Copyright and Jurisdiction

by John Holbo on May 2, 2010

Every six months or so I pose an amateur copyright puzzle, so here goes. Is there settled law, or substantial precedent, for dealing with the fact that copyright terms differ in different jurisdictions, as a result of which many works are in copyright in the US but public domain elsewhere, and vice versa? Project Gutenberg, for example, passes the legal burden onto its users. Many of its offerings bear notices to the effect: “Not copyrighted in the United States. If you live elsewhere check the laws of your country before downloading this ebook.” I take it this works, otherwise they would have been sued into the ground.

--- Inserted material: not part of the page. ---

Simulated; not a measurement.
{"material": "NiAs on ZnO(10-10)", "family": "contacts to zinc oxide and gallium oxide", "design": {"semiconductor": "ZnO", "face": "(10-10)", "contact": "NiAs"}, "name": "NiAs on ZnO(10-10)", "semiconductor": "ZnO", "semiconductor_face": "(10-10)", "contact": "NiAs", "contact_structure": "NiAs type", "contact_space_group": "P6_3/mmc", "spin": "none, so any magnetic order is left out", "terminating_element": null, "segregated_element": null, "method": "Periodic cells of alternating semiconductor and contact, each with two interfaces and its own orientation of the contact, which takes the strain. The learned potential PET-MAD chose each cell's endings and arrangement. Our DFT code then relaxed all but the semiconductor's middle in r²SCAN (PAW, 480 eV). A barrier joins r²SCAN's Fermi level to the bulk's HSE06 band edges through the electrostatic potential in that middle, with spin–orbit coupling in the valence edge. It and the interface energy are means of the cell's two interfaces. The interface energy is against the bulk semiconductor and the strained contact, whose strain energy is the learned potential's, at the chemical potentials given, which are in the middle of any range that is left free, and against the pure element for any added atoms. That with no reservoir has each cell at the potentials that favour it least, of those that the two crystals allow. A relaxation has settled once its forces are under 0.12 eV/Å and the next step promises under 0.03 eV, or once they are under 0.35 eV/Å and two steps have gained under 0.03 eV.", "check_against_measurements": {"summary": "This method failed its comparison with measurements on such contacts. Against published electron barriers of 28 contacts on ZnO and β-Ga₂O₃, it was 0.57 eV off (root mean square), and 0.28 eV too low on average. The difference between two contacts was 0.75 eV off, which is worse than the 0.25 eV of predicting none, as it makes barriers vary with the metal far more than measured ones do. Compounds and interface energies are unchecked. That comparison came before the search was made to favour stoichiometric faces, and a rerun of most of its cases was still worse than predicting none. The calculated gaps of ZnO and β-Ga₂O₃ are only 2.50 and 4.19 eV, against a measured 3.35 (as quoted in Allen's thesis, University of Canterbury, 2008) and 4.88 (as quoted by Mock et al., Physical Review B 96, 245205, 2017), so hole barriers are probably too low. So these values are this method's, and aren't known to be a real contact's.", "properties": {}}, "notes": ["with one cell, the barrier is that of the arrangement found, and another search could give a different one", "arsenic's chemical potential is against its layers as r²SCAN relaxed them, which lie much further apart than in grey arsenic", "every interface is clean and at 0 K; the search lets the outer 3 to 4 Å of each crystal mix, which for a reactive metal can take up most or all of the contact, as that may be only 11 Å thick", "the search is short and can miss the lowest arrangement, and the barriers have no image lowering or band bending", "the k-mesh is shifted to leave out the zone's centre, so states at a band's very edge aren't sampled; a negative barrier means that the Fermi level lies in the band, and its size is rough", "VASP supplied the band edges' small steps from the k-mesh to the true extrema, and the spin–orbit shift", "in choosing the cells, any more or less O than a stoichiometric face has was priced at whichever end of the semiconductor's range of chemical potentials favours it least"], "caution": "Some of these results are doubtful; see the notes after them.", "electron_barrier_eV": 0.16, "hole_barrier_eV": 2.34, "hse06_band_gap_eV": 2.5, "interface_energy_J_per_m2": 1.25, "interface_energy_with_no_reservoir_J_per_m2": 1.31, "values_are": "means over the cells", "cells_without_a_result": 0, "barrier_standard_error_eV": 0.27, "barrier_standard_error_is": "from the 0.27 eV by which such a contact's cells usually scatter", "chemical_potentials_against_the_elements_eV": {"Zn": -1.64, "O": -1.64, "Ni": -0.29, "As": -0.29}, "cells": [{"contact_face": "(0001)", "contact_strains_percent": [3.8, -3.3], "area_angstrom2": 33.8, "formula": "As18Ni19O32Zn32", "electron_barrier_eV": 0.16, "hole_barrier_eV": 2.34, "interface_energy_J_per_m2": 1.25, "k_mesh": [6, 6, 1], "largest_force_eV_per_angstrom": 0.087, "relaxation_settled": true, "thickest_mixed_layer_angstrom": 0.0, "contact_atoms": 37, "contact_atoms_over_3.6_angstrom_from_the_semiconductors": 27, "structure_from_the_learned_potential": {"lattice_angstrom": [[3.239, 5.226, 0.0], [-3.239, 5.226, 0.0], [-0.14, -0.861, 38.551]], "species": ["Ni", "Ni", "Ni", "As", "As", "As", "Ni", "Ni", "Zn", "O", "O", "Zn", "O", "O", "Zn", "Zn", "O", "O", "Zn", "Zn", "O", "O", "Zn", "Zn", "Zn", "O", "Zn", "O", "Zn", "O", "Zn", "O", "Zn", "O", "Zn", "O", "Zn", "O", "Zn", "O", "Zn", "O", "Zn", "O", "Zn", "O", "Zn", "O", "Zn", "O", "Zn", "O", "Zn", "O", "Zn", "O", "Zn", "Zn", "O", "O", "Zn", "Zn", "O", "O", "Zn", "Zn", "O", "O", "Zn", "O", "O", "Zn", "Ni", "Ni", "As", "As", "As", "Ni", "Ni", "Ni", "As", "As", "As", "Ni", "Ni", "Ni", "As", "As", "As", "Ni", "Ni", "Ni", "As", "As", "As", "Ni", "Ni", "Ni", "As", "As", "As"], "cartesian_positions_angstrom": [[-1.513, 3.807, -14.378], [-1.552, 7.167, -14.359], [1.688, 5.497, -14.185], [-0.369, 8.985, -13.148], [-0.362, 1.958, -13.046], [-0.473, 5.497, -12.913], [-1.584, 3.598, -12.027], [-1.528, 7.379, -11.953], [-1.614, 5.365, -10.302], [1.604, 3.092, -10.255], [-1.628, 3.352, -10.157], [1.616, 5.009, -10.08], [-0.038, 0.594, -9.355], [0.043, 5.821, -9.328], [-0.064, 2.567, -9.328], [0.046, 7.794, -9.327], [-0.001, 3.215, -7.475], [-0.004, 8.447, -7.477], [0.008, 10.421, -7.435], [-0.007, 5.19, -7.424], [-1.621, 5.846, -6.543], [1.622, 5.841, -6.546], [-1.62, 7.828, -6.525], [1.616, 7.823, -6.522], [1.62, 5.227, -4.65], [1.619, 3.248, -4.679], [-1.62, 5.227, -4.647], [-1.62, 3.248, -4.68], [0.0, 2.62, -3.74], [0.0, 0.64, -3.74], [0.0, 7.846, -3.74], [0.0, 5.866, -3.74], [0.0, 0.008, -1.87], [0.0, 8.479, -1.87], [0.0, 5.233, -1.87], [0.0, 3.253, -1.87], [1.619, 2.62, -0.935], [-1.619, 5.866, -0.935], [-1.619, 2.62, -0.935], [1.619, 5.866, -0.935], [-1.619, 5.233, 0.935], [-1.619, 3.253, 0.935], [1.619, 5.233, 0.935], [1.619, 3.253, 0.935], [0.0, 7.846, 1.87], [0.0, 5.866, 1.87], [0.0, 2.62, 1.87], [0.0, 0.64, 1.87], [0.0, 5.233, 3.74], [0.0, 3.253, 3.74], [0.0, 0.008, 3.74], [0.0, 8.479, 3.74], [-1.62, 2.616, 4.652], [1.62, 5.863, 4.678], [1.62, 2.617, 4.648], [-1.619, 5.863, 4.678], [-1.616, 5.216, 6.522], [1.621, 5.22, 6.525], [1.62, 3.239, 6.543], [-1.622, 3.234, 6.546], [0.006, 2.586, 7.425], [-0.008, 7.817, 7.437], [0.003, 5.842, 7.474], [0.001, 0.61, 7.475], [-0.046, 5.193, 9.324], [-3.174, 5.192, 9.329], [-0.046, 3.22, 9.328], [0.034, 8.444, 9.354], [1.62, 7.636, 10.082], [-1.609, 5.978, 10.156], [1.633, 5.718, 10.251], [1.61, 2.768, 10.304], [1.541, 4.782, 11.951], [-1.631, 6.223, 12.026], [0.496, 2.897, 12.916], [0.381, 9.808, 13.04], [0.39, 6.389, 13.152], [-1.667, 2.903, 14.189], [1.57, 4.565, 14.354], [-1.705, 6.426, 14.377], [-0.522, 8.114, 15.58], [-0.568, 1.156, 15.511], [-0.563, 4.614, 15.503], [1.561, 4.673, 16.8], [-1.682, 2.872, 16.776], [-1.654, 6.339, 16.806], [0.436, 2.887, 17.995], [0.436, 6.372, 18.07], [-2.805, 4.623, 18.027], [1.559, 4.611, 19.275], [-1.668, 2.904, 19.275], [-1.687, 6.366, 19.274], [-0.549, 8.114, 20.501], [-0.551, 1.138, 20.507], [-0.551, 4.625, 20.553], [1.569, 4.627, 21.776], [-1.692, 2.842, 21.746], [-1.663, 6.407, 21.746], [0.452, 2.897, 23.03], [0.447, 6.354, 23.064], [-2.832, 4.628, 22.967]]}, "structure_relaxed_in_r2scan": {"lattice_angstrom": [[3.239, 5.226, 0.0], [-3.239, 5.226, 0.0], [-0.165, -0.861, 38.589]], "species": ["Ni", "Ni", "Ni", "As", "As", "As", "Ni", "Ni", "Zn", "O", "O", "Zn", "O", "O", "Zn", "Zn", "O", "O", "Zn", "Zn", "O", "O", "Zn", "Zn", "Zn", "O", "Zn", "O", "Zn", "O", "Zn", "O", "Zn", "O", "Zn", "O", "Zn", "O", "Zn", "O", "Zn", "O", "Zn", "O", "Zn", "O", "Zn", "O", "Zn", "O", "Zn", "O", "Zn", "O", "Zn", "O", "Zn", "Zn", "O", "O", "Zn", "Zn", "O", "O", "Zn", "Zn", "O", "O", "Zn", "O", "O", "Zn", "Ni", "Ni", "As", "As", "As", "Ni", "Ni", "Ni", "As", "As", "As", "Ni", "Ni", "Ni", "As", "As", "As", "Ni", "Ni", "Ni", "As", "As", "As", "Ni", "Ni", "Ni", "As", "As", "As"], "cartesian_positions_angstrom": [[-1.506, 3.858, -14.362], [-1.565, 7.154, -14.352], [1.701, 5.495, -14.222], [-0.358, 8.98, -13.141], [-0.345, 1.937, -13.02], [-0.456, 5.483, -12.874], [-1.585, 3.577, -12.008], [-1.511, 7.341, -11.934], [-1.629, 5.383, -10.345], [1.605, 3.146, -10.246], [-1.624, 3.382, -10.111], [1.6, 5.065, -10.152], [-0.051, 0.614, -9.352], [0.034, 5.846, -9.325], [-0.046, 2.588, -9.338], [0.031, 7.82, -9.342], [0.002, 3.224, -7.453], [-0.008, 8.454, -7.456], [0.002, 10.428, -7.469], [-0.007, 5.198, -7.456], [-1.625, 5.845, -6.542], [1.619, 5.844, -6.538], [-1.62, 7.826, -6.531], [1.615, 7.824, -6.536], [1.62, 5.226, -4.669], [1.619, 3.247, -4.664], [-1.62, 5.226, -4.668], [-1.62, 3.248, -4.668], [0.0, 2.62, -3.74], [0.0, 0.64, -3.74], [0.0, 7.846, -3.74], [0.0, 5.866, -3.74], [0.0, 0.008, -1.87], [0.0, 8.479, -1.87], [0.0, 5.233, -1.87], [0.0, 3.253, -1.87], [1.619, 2.62, -0.935], [-1.619, 5.866, -0.935], [-1.619, 2.62, -0.935], [1.619, 5.866, -0.935], [-1.619, 5.233, 0.935], [-1.619, 3.253, 0.935], [1.619, 5.233, 0.935], [1.619, 3.253, 0.935], [0.0, 7.846, 1.87], [0.0, 5.866, 1.87], [0.0, 2.62, 1.87], [0.0, 0.64, 1.87], [0.0, 5.233, 3.74], [0.0, 3.253, 3.74], [0.0, 0.008, 3.74], [0.0, 8.479, 3.74], [-1.62, 2.615, 4.669], [1.619, 5.862, 4.662], [1.62, 2.615, 4.668], [-1.619, 5.863, 4.666], [-1.614, 5.217, 6.535], [1.622, 5.219, 6.53], [1.624, 3.238, 6.54], [-1.619, 3.238, 6.536], [0.007, 2.594, 7.456], [-0.002, 7.824, 7.467], [0.009, 5.85, 7.453], [-0.001, 0.62, 7.449], [-0.027, 5.219, 9.339], [-3.19, 5.214, 9.335], [-0.038, 3.246, 9.323], [0.048, 8.466, 9.348], [1.633, 7.694, 10.152], [-1.612, 6.01, 10.104], [1.638, 5.775, 10.241], [1.624, 2.782, 10.34], [1.516, 4.732, 11.923], [-1.619, 6.199, 12.002], [0.483, 2.872, 12.88], [0.362, 9.784, 12.989], [0.391, 6.379, 13.139], [-1.679, 2.9, 14.209], [1.598, 4.563, 14.343], [-1.706, 6.459, 14.353], [-0.527, 8.116, 15.617], [-0.565, 1.147, 15.512], [-0.556, 4.627, 15.47], [1.554, 4.68, 16.804], [-1.661, 2.874, 16.769], [-1.636, 6.325, 16.792], [0.424, 2.887, 18.043], [0.436, 6.372, 18.112], [-2.808, 4.63, 18.038], [1.583, 4.603, 19.297], [-1.683, 2.916, 19.281], [-1.69, 6.359, 19.284], [-0.548, 8.104, 20.504], [-0.549, 1.141, 20.488], [-0.544, 4.629, 20.537], [1.536, 4.628, 21.805], [-1.705, 2.82, 21.779], [-1.677, 6.416, 21.78], [0.435, 2.888, 23.065], [0.432, 6.37, 23.121], [-2.836, 4.63, 22.939]]}}], "notes_on_the_results": {"notes": ["at electron barriers under 0.37 eV the Fermi level is inside r²SCAN's own conduction band, whose electrons may hold the barrier up", "the search could add or remove atoms at the chemical potentials given, as if from a reservoir, and the interface energy includes what that gained; had the two crystals been their only source, with pure elements left over, the same cells would give 1.31 J/m², or less if those elements reacted in turn"]}, "run_times": ["structure search with the learned potential PET-MAD (101 atoms): 560 s on 16 vCPUs (AMD EPYC).", "r²SCAN relaxation in our DFT code (101 atoms): 82 s on 16 vCPUs (AMD EPYC).", "r²SCAN single point in our DFT code (101 atoms): 846 s on 16 vCPUs (AMD EPYC)."]}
2.81, 5.23], "O67": [3.21, 0.28, 4.84], "O68": [9.69, 4.01, 2.42], "O69": [9.77, 4.69, 11.97], "O70": [0.85, 1.51, 8.05], "O71": [5.85, 3.43, 7.71], "O72": [2.94, 3.14, 7.94], "O73": [4.14, 6.0, 0.04], "O74": [3.38, -0.45, 10.7], "O75": [7.23, 9.07, 9.61], "O76": [7.34, 9.65, 3.33], "O79": [0.9, 8.04, 5.25], "O80": [5.87, 5.6, 2.05], "O81": [7.57, 3.44, 1.27], "O82": [7.66, 1.75, 6.84], "O83": [7.51, 11.78, 4.81], "O84": [5.13, 8.24, 10.99], "Si85": [1.78, 8.81, 6.48], "Si86": [0.27, 7.82, 3.77], "Si87": [2.13, 0.58, 11.21], "Si88": [2.71, 3.84, 6.46], "Si89": [2.29, 1.78, 8.58], "Si90": [5.17, 4.93, 7.61], "Si92": [4.07, 1.68, 4.71], "Si93": [3.64, 10.41, 4.64], "Si95": [8.68, 9.06, 2.57], "Si96": [7.45, 5.22, 5.83], "Si97": [4.32, -0.03, 9.45], "Si98": [6.82, 10.28, 4.77], "Si99": [9.25, 3.33, 1.01], "Si100": [9.63, 4.92, 10.35], "Si101": [9.72, 7.22, 9.61], "Si102": [6.37, 2.61, 6.39], "Si103": [5.9, 9.47, 10.31], "Si104": [3.06, 8.27, 2.81], "Si105": [8.53, 12.44, 5.97], "Si107": [4.52, 5.04, 1.33], "Ce108": [8.12, 5.61, 2.64]}}, {"charge": "0", "unpaired_electrons": 0, "lowest_of_the_charges_tried_at_fermi_levels": "above 0.34 eV and below 2.23 eV", "formation_energy_in_r2scan_ev": -0.44, "bonds_of_the_added_Ce": "O at 2.08, O at 2.10, O at 2.24, O at 2.34, O at 2.34, O at 2.61 Å", "unpaired_electrons_tried_in_either_method": [0], "starts": {"HSE06": 1, "r²SCAN": 9}, "largest_force_ev_per_angstrom": 0.038, "relaxed_positions_of_atoms_that_moved_over_0.15_angstrom": {"Na2": [1.37, 5.66, 13.9], "Na3": [9.47, 9.18, 6.35], "Na4": [4.23, 7.39, 6.11], "Na6": [5.93, 7.81, 2.85], "Na7": [7.23, 7.83, 7.7], "Na9": [4.49, 5.07, 4.1], "Na11": [-0.08, -0.61, 8.52], "Na12": [2.54, 6.32, 9.25], "Na13": [10.61, 0.24, 1.52], "Na15": [8.64, 10.05, -0.75], "Na16": [0.98, 0.52, 6.0], "Na17": [0.11, 6.29, 6.8], "Na18": [10.13, 1.65, 10.39], "Na21": [10.4, 3.87, 4.71], "Na22": [3.14, 2.5, 1.81], "Na23": [6.77, 1.48, 2.9], "Na24": [7.16, 10.83, 8.03], "O25": [6.63, 3.72, 5.29], "O27": [8.22, 7.61, 2.03], "O29": [9.85, 1.77, 5.26], "O32": [2.4, 1.97, 10.26], "O34": [9.28, 9.95, 1.44], "O35": [4.9, 10.24, 9.16], "O36": [3.25, 4.81, 2.2], "O37": [4.65, 2.01, 3.35], "O38": [3.22, 9.4, 5.75], "O39": [2.26, 0.77, 0.75], "O40": [1.0, 10.03, 7.06], "O41": [9.85, 8.84, 3.79], "O42": [6.99, 9.39, 6.06], "O43": [9.05, 11.28, 6.95], "O44": [3.4, 0.63, 8.29], "O50": [9.8, 1.99, 0.56], "O51": [5.21,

But what if you want to publish a new paper edition of – oh, say, Russell’s The Problems of Philosophy. It’s in the public domain in the US, so if you are a US publisher, go to. But Russell was a tough old bird and only passed on in 1970, so it will be decades before it’s in the clear in the UK – or Singapore (which has UK-style copyright). But if you sell your book on Amazon, someone might order it from the UK, or Singapore. And even if you only sell your book in the US – hell, it might be printed in Singapore. What about selling ebooks, as opposed to giving them away, Gutenberg-style? Is there any case of a non-US rights holder bringing successful suit against a US publisher for overstepping the geographical bounds of the US public domain (or, vice versa, for a US rights holder)? It seems as though, in this webbed-together world, there would have to be a settled way of dealing with such cases. But maybe there isn’t.